What are the lines, written out exactly, from the one containing "Bulk modulus (GPa): PBEsol gives 95" to the end of the entries below? Include both ends and nothing more.

──────── THE DATA ────────

Crystal record: Hg5AuCu2 (I4/mmm)

Hg5AuCu2 was modelled from Au3Cu (Pm-3m) by replacing 83.3% of the Au by Hg in an ordered pattern.

The DFT code relaxed the cell in r2SCAN, with the DFT code's soft PAW datasets, plane waves to 500 eV, Gaussian smearing of 0.1 eV. A copy was also relaxed with the hybrid HSE06 and PBEsol.

Computing times, on virtual CPUs of a shared AMD EPYC server
Method | k-points | One run
r2SCAN | 9×9×9 | 1.7 min on 1 CPU
PBEsol | 9×9×9 | 2 min on 1 CPU
r2SCAN+SOC | 9×9×9 | 1.9 min on 2 CPUs
HSE06 | 7×7×7 | 46 s on 12 CPUs
One run is the wall time to compute the 8-atom cell from scratch, at fixed geometry with those k-points, plus any analysis of its bands, orbitals and charges, which differs between methods.

A machine-learned potential finds that this structure, once disturbed, distorts and gains at least 111 meV per atom. HSE06 tends to make a metal's bands too wide and its moments too large, so a GGA is often nearer to measurement. The density of states is a broadened average over interpolated bands, and can be 20% or more from the value at the Fermi level itself.

data_Hg5AuCu2
_symmetry_space_group_name_H-M 'I4/mmm'
_symmetry_Int_Tables_number 139
_cell_length_a 6.043
_cell_length_b 6.043
_cell_length_c 8.288
_cell_angle_alpha 90
_cell_angle_beta 90
_cell_angle_gamma 90
loop_
_atom_site_label
_atom_site_fract_x
_atom_site_fract_y
_atom_site_fract_z
Cu1 0 0.5 0
Hg1 0.25 0.25 0.25
Hg2 0 0 0
Au1 0 0 0.5

At 0 K, r2SCAN finds it unstable, with imaginary vibration at the zone centre (down to 36i cm⁻¹). In r2SCAN it is unstable against its elements.

Formation energy (eV/atom): r2SCAN gives 0.229, HSE06 gives 0.129, PBEsol gives 0.159
Volume per atom (Å³): r2SCAN gives 18.92, HSE06 gives 19.04, PBEsol gives 18.13
Bulk modulus (GPa): PBEsol gives 95
Density of states within 0.4 eV of E_F (states/eV per atom): r2SCAN gives 0.32, HSE06 gives 0.27, PBEsol gives 0.32

It has no band gap in r2SCAN. It has none in HSE06 either. The machine-learned potential MACE-MPA-0 disagrees on the bulk modulus, giving 71 GPa.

────────

■ **SOLVED PROBLEM**
Bulk modulus (GPa): PBEsol gives 95
Density of states within 0.4 eV of E_F (states/eV per atom): r2SCAN gives 0.32, HSE06 gives 0.27, PBEsol gives 0.32

It has no band gap in r2SCAN. It has none in HSE06 either. The machine-learned potential MACE-MPA-0 disagrees on the bulk modulus, giving 71 GPa.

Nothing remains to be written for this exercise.